Two grades carry the name on the label and the eater chooses between them at the counter. The green oval reads fermier, made on the farm from the raw milk of one herd, twice a day, with the deeper barnyard character single-herd raw milk gives. The red square reads laitier, made in a cooperative or industrial dairy from milk pooled across many farms, often pasteurised, milder and more even. Either disc carries the appellation; the green oval carries the longer flavour and the wheel-by-wheel range, the red square the dependability a Lyon supermarket counts on.

The build fails in specific ways. Cut the cheese cold from the case and the paste reads chalky and shut, the mushroom note gone. Trim the rind off for the milder eater and the cheese loses its lift, since most of the granite-and-cellar register lives in the washed surface. Slab the wheel too thin and the disc disappears under its own modesty against a baguette; cut it in honest pieces and the cheese gets to be itself. Spread the butter thick and it muffles the earth in the paste; skip it altogether and the loaf drinks moisture out of the cheese as it sits.

Unwrap one at a market stall on the plateau and the aroma rises slow, damp-cellar and faint mushroom, nothing of barnyard sharpness. A bite gives a quick dry crack from the crust; the slab behind it is springy through the centre and slightly tacky where the grey-pink rind meets the bread. It is cool, not cold, and warmed against the tongue the paste turns supple and the wash opens fully. The first taste is milky and rounded, mushroom and granite arriving a beat behind, the rind a long earthy band at the swallow. The buttered crumb takes the cheese dry, and a faint mineral note lingers on the palate well past the last bite.

In the country around the village of Saint-Nectaire-le-Bas the cheese is daily eating, sold by the disc at the Saturday market in Besse-et-Saint-Anastaise and at the cheesemonger's in Murol below the medieval castle, and the buyer is told to wait until the wheel softens at room temperature before slicing. The auvergnat habit lays a few slices of cured mountain ham alongside it, the salt of the ham picking up the granite in the paste; a Côtes d'Auvergne red is the regional pour. The closest sibling in this family is the Sandwich au Livarot, the other great washed-rind disc but built on Normandy orchard pasture instead of Auvergne lava soils, and the contrast in the bite is the contrast between two completely different valleys.

The rye cheese of the Monts-Dore

The cheese was called fromage de seigle, the rye cheese, through the medieval period in the Auvergne, because the rye straw the discs were aged on was the most visible thing about them at the village fair. The marshal of France Henri de La Ferté-Senneterre carried it to the table of Louis XIV in the 1660s and fixed the family name that the village and the cheese still wear. By 1768 the lawyer and traveller Pierre Jean-Baptiste Legrand d'Aussy passed through the Auvergne and wrote that any feast a visitor was offered in the region would close on a wheel of Saint-Nectaire, the cheese already a regional standard by then.
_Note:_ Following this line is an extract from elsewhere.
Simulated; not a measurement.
{"formula": "KBC9N3F5", "space_group": "P2_1/c", "property": "electric field gradients and quadrupole couplings", "method": {"name": "r²SCAN", "program": "dft", "known_error": "In our tests on 74 crystals, 83 quadrupole couplings of various elements lay typically 10% from the measured ones, and within 25% four times in five, though small ones can be far off."}, "notes": ["The gradients are for atoms at rest. Vzz is the tensor's principal value of largest size. A coupling is the size of eQVzz/h, for the isotope's tabulated quadrupole moment Q (Stone, IAEA, INDC(NDS)-0833, 2021). A site's number counts its element's sites in the structure's order.", "The remaining notes are on the crystal's structure and ground state.", "The gap in r²SCAN is typically 20 to 30% too narrow, by our tests."], "values": {"sites": {"K": {"Vzz_1e21_V_per_m2": 0.89, "asymmetry": 0.22, "isotope": "39K", "quadrupole_coupling_size_MHz": 1.3, "highest_NQR_line_MHz": 0.655}, "B": {"Vzz_1e21_V_per_m2": -0.62, "asymmetry": 0.07, "Vzz_axis": "towards a neighbouring C", "isotope": "11B", "quadrupole_coupling_size_MHz": 0.612, "highest_NQR_line_MHz": 0.306}, "C1": {"Vzz_1e21_V_per_m2": -5.18, "asymmetry": 0.06}, "C2": {"Vzz_1e21_V_per_m2": -5.11, "asymmetry": 0.07}, "C3": {"Vzz_1e21_V_per_m2": -5.12, "asymmetry": 0.07}, "C4": {"Vzz_1e21_V_per_m2": 1.62, "asymmetry": 0.68}, "C5": {"Vzz_1e21_V_per_m2": 4.03, "asymmetry": 0.69}, "C6": {"Vzz_1e21_V_per_m2": 3.93, "asymmetry": 0.7}, "C7": {"Vzz_1e21_V_per_m2": 4.25, "asymmetry": 0.53}, "C8": {"Vzz_1e21_V_per_m2": 4.32, "asymmetry": 0.36}, "C9": {"Vzz_1e21_V_per_m2": 4.26, "asymmetry": 0.38}, "N1": {"Vzz_1e21_V_per_m2": -8.38, "asymmetry": 0.02, "isotope": "14N", "quadrupole_coupling_size_MHz": 4.14, "highest_NQR_line_MHz": 3.13}, "N2": {"Vzz_1e21_V_per_m2": -8.43, "asymmetry": 0.05, "isotope": "14N", "quadrupole_coupling_size_MHz": 4.17, "highest_NQR_line_MHz": 3.17}, "N3": {"Vzz_1e21_V_per_m2": -8.45, "asymmetry": 0.02, "isotope": "14N", "quadrupole_coupling_size_MHz": 4.18, "highest_NQR_line_MHz": 3.16}, "F1": {"Vzz_1e21_V_per_m2": 29.1, "asymmetry": 0.14}, "F2": {"Vzz_1e21_V_per_m2": 28.1, "asymmetry": 0.16}, "F3": {"Vzz_1e21_V_per_m2": 28.3, "asymmetry": 0.17}, "F4": {"Vzz_1e21_V_per_m2": 29.0, "asymmetry": 0.13}, "F5": {"Vzz_1e21_V_per_m2": 29.2, "asymmetry": 0.13}}}, "structure": {"cell": {"a": 11.896, "b": 12.887, "c": 7.586, "beta": 104.49}, "sites": [["K", "4e", 0.0702, 0.1613, 0.0228], ["B", "4e", 0.2012, 0.5491, 0.0796], ["C", "4e", 0.1192, 0.6269, 0.1529], ["C", "4e", 0.1525, 0.543, 0.8649], ["C", "4e", 0.1812, 0.0633, 0.6544], ["C", "4e", 0.3357, 0.5847, 0.1508], ["C", "4e", 0.3833, 0.5947, 0.3371], ["C", "4e", 0.4108, 0.6044, 0.0409], ["C", "4e", 0.4296, 0.1387, 0.2023], ["C", "4e", 0.4733, 0.1302, 0.3887], ["C", "4e", 0.498, 0.622, 0.4123], ["N", "4e", 0.0596, 0.6825, 0.2072], ["N", "4e", 0.11, 0.5349, 0.7112], ["N", "4e", 0.1635, 0.1446, 0.7053], ["F", "4e", 0.3184, 0.1625, 0.1338], ["F", "4e", 0.3171, 0.5754, 0.4528], ["F", "4e", 0.3744, 0.5977, 0.8595], ["F", "4e", 0.4033, 0.1462, 0.4986], ["F", "4e", 0.4605, 0.1305, 0.908]], "relaxed_in": "r²SCAN", "starting_structure": "a measured one from the Crystallography Open Database"}, "ground_state": {"method": "r²SCAN", "program": "dft", "energy_above_hull_meV_per_atom": 623, "magnetic_order": "none"}, "notes_on_the_results": {"notes": ["Among the atoms of B, Vzz lies along 2 different directions.", "By Löwdin's projections, B's p orbital along the axis of Vzz holds 0.81 electrons, and the two across it 0.78 each on average. These counts move charge from anions to cations, so they compare only between sites with like neighbours, and to about 0.03 electron. In our tests an imbalance of under 0.2 electron followed the gradient poorly."]}, "run_times": {"this_property": ["r²SCAN single point with electric field gradients (76 atoms, 45 k-points): 41 s on 16 vCPUs (AMD EPYC).", "r²SCAN single point (76 atoms, 45 k-points): 68 s on 16 vCPUs (AMD EPYC).", "Together these used 29 vCPU-minutes."]}}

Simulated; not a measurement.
{"formula": "Cu3SnF8", "space_group": "C222", "property": "surface energy and work function", "of": {"face": "(1 1 0)", "termination": "half a plane of Cu, with F at 1.11 Å beneath it as cut"}, "method": {"name": "r²SCAN on a slab", "program": "dft", "known_error": "In our r²SCAN tests on four faces of Fe and Ni, work functions were 0.25 to 1.0 eV too low, and Fe's mean surface energy matched measurement; other magnets' are untested."}, "notes": ["The slab was started in the crystal's magnetic order, and no other was tried at the face.", "The surface stress is rough: in our test on one face of a metal, it went from 0.8 to 1.9 N/m with the mesh and the thickness.", "The moments are sizes, for each element's outermost atoms, however deep those lie. Each is within a sphere whose radius is about 0.4 of its atom's shortest bond, so a change in that bond at the face changes the value by that alone.", "The cut leaves half of one plane on each side, and a face that ends in a whole plane can have very different values.", "The cut breaks 8.3 Cu–F (2.04 to 2.33 Å) bonds per nm², for the two new faces together.", "The slab is bare and stoichiometric. A learned potential (PET-OMat) chose its cut and starting positions, from which r²SCAN relaxed it, with its middle held. A reconstruction may have been missed, and no other thickness was tried.", "The values leave out spin–orbit coupling.", "The remaining notes are on the crystal's structure and ground state.", "Without a U, r²SCAN can turn an insulating oxide or halide with moments into a metal.", "r²SCAN can give a metal moments that are too large, or that the real one lacks, and can choose the wrong order."], "caution": "Some of these results are doubtful; see the notes after them.", "structure": {"cell": {"a": 5.421, "b": 9.894, "c": 6.408}, "sites": [["Cu", "2a", 0, 0, 0], ["Cu", "4k", 0.25, 0.25, 0.7779], ["Sn", "2d", 0, 0, 0.5], ["F", "4g", 0, 0.1959, 0], ["F", "4h", 0, 0.2025, 0.5], ["F", "8l", 0.2506, 0.4827, 0.7221]], "relaxed_in": "r²SCAN", "starting_structure": "a calculated one from the Alexandria database", "slab": {"atoms": 72, "thickness_A": 14.3, "surface_cell": {"a": 5.64, "b": 12.82, "gamma": 90.0}}}, "values": {"surface_energy_J_per_m2": null, "work_function_eV": 5.36, "tensile_surface_stress_averaged_over_directions_N_per_m": -0.6, "outer_atoms_move_out_from_slab_middle_A": {"Cu": -1.08}, "moment_within_spheres_of_topmost_atoms_μB": {"Cu": 0.01}, "their_moment_within_spheres_in_the_crystal_μB": {"Cu": 0.26}}, "ground_state": {"method": "r²SCAN", "program": "dft", "energy_above_hull_meV_per_atom": 154, "magnetic_order": "ferromagnetic", "kind_of_order_is_decided_in_this_method": false}, "notes_on_the_results": {"notes": ["Relaxed in a learned potential, the crystal would itself distort in this face's cell. That may have lowered the surface energy by up to 0.18 J/m², so it isn't given as a value. The slab's free planes may have distorted too, so its other values are less sure.", "Relaxing moves Cu atoms by up to 2.0 Å, so the values are of a face that has rearranged, and may no longer end as it was cut.", "The atoms of so soft a crystal can stay where the learned potential left them, with forces under the limit, so the outer atoms' moves are unsure.", "Another cut of this face, which the learned potential puts about as low or lower, wasn't calculated to the end or failed a check.", "The remaining notes are on the crystal's structure and ground state.", "The magnetic order is undecided, since the lowest states are too close to rank with confidence."]}, "run_times": {"this_property": ["The learned potential PET-OMat, first guess at the structure, which DFT may not use (12 atoms): 13 s on 4 vCPUs (AMD EPYC).", "The learned potential PET-OMat, screening and relaxations of candidate slabs, 3 runs (at most 96 atoms): from 2.3 min (1 face) to 11 min (13 faces) on 16 vCPUs (AMD EPYC), summing to 16 min.", "r²SCAN relaxation in a fixed cell, 5 runs (spin-polarised, cell with vacuum): from 2.9 min (60 atoms, 20 k-points, 6 steps) to 7.3 min (72 atoms, 21 k-points, 7 steps) on 16 vCPUs, summing to 24 min.", "r²SCAN single point, 9 runs (spin-polarised): from 69 s (24 atoms, 660 k-points) to 6.3 min (72 atoms, 50 k-points, cell with vacuum) on 16 vCPUs, summing to 27 min.", "Together these used 18 vCPU-hours.", "These runs were for 5 cuts of its faces together."]}}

The legal protection arrived two centuries later. Saint-Nectaire received its French Appellation d'Origine Contrôlée on 23 December 1955, one of the earliest French cheese appellations after Roquefort. The European Union confirmed it as a Protected Designation of Origin in 1996. The rules fence production to seventy-two communes across the Puy-de-Dôme and Cantal departments around the Monts-Dore range, and require milk from herds grazed on the volcanic plateau for at least 140 days a year.

The rye-straw bed is older than either protection, and the AOP specification preserves it as a working method rather than a decorative tradition. A modern affineur in Murol or Besse still presses the freshly washed wheel into shallow rye-strewn racks for the first weeks of cellar ageing, because the straw blots the surface moisture and admits the air the rind needs to set, and a Saint-Nectaire aged on a plastic mat develops a different wash and a flatter finish. The cheese now exported across France from cooperative dairies in Riom-ès-Montagnes still arrives at the rind through that bed of rye, the working detail that gave the medieval Auvergne its fromage de seigle centuries before Henri de La Ferté-Senneterre carried it to Versailles.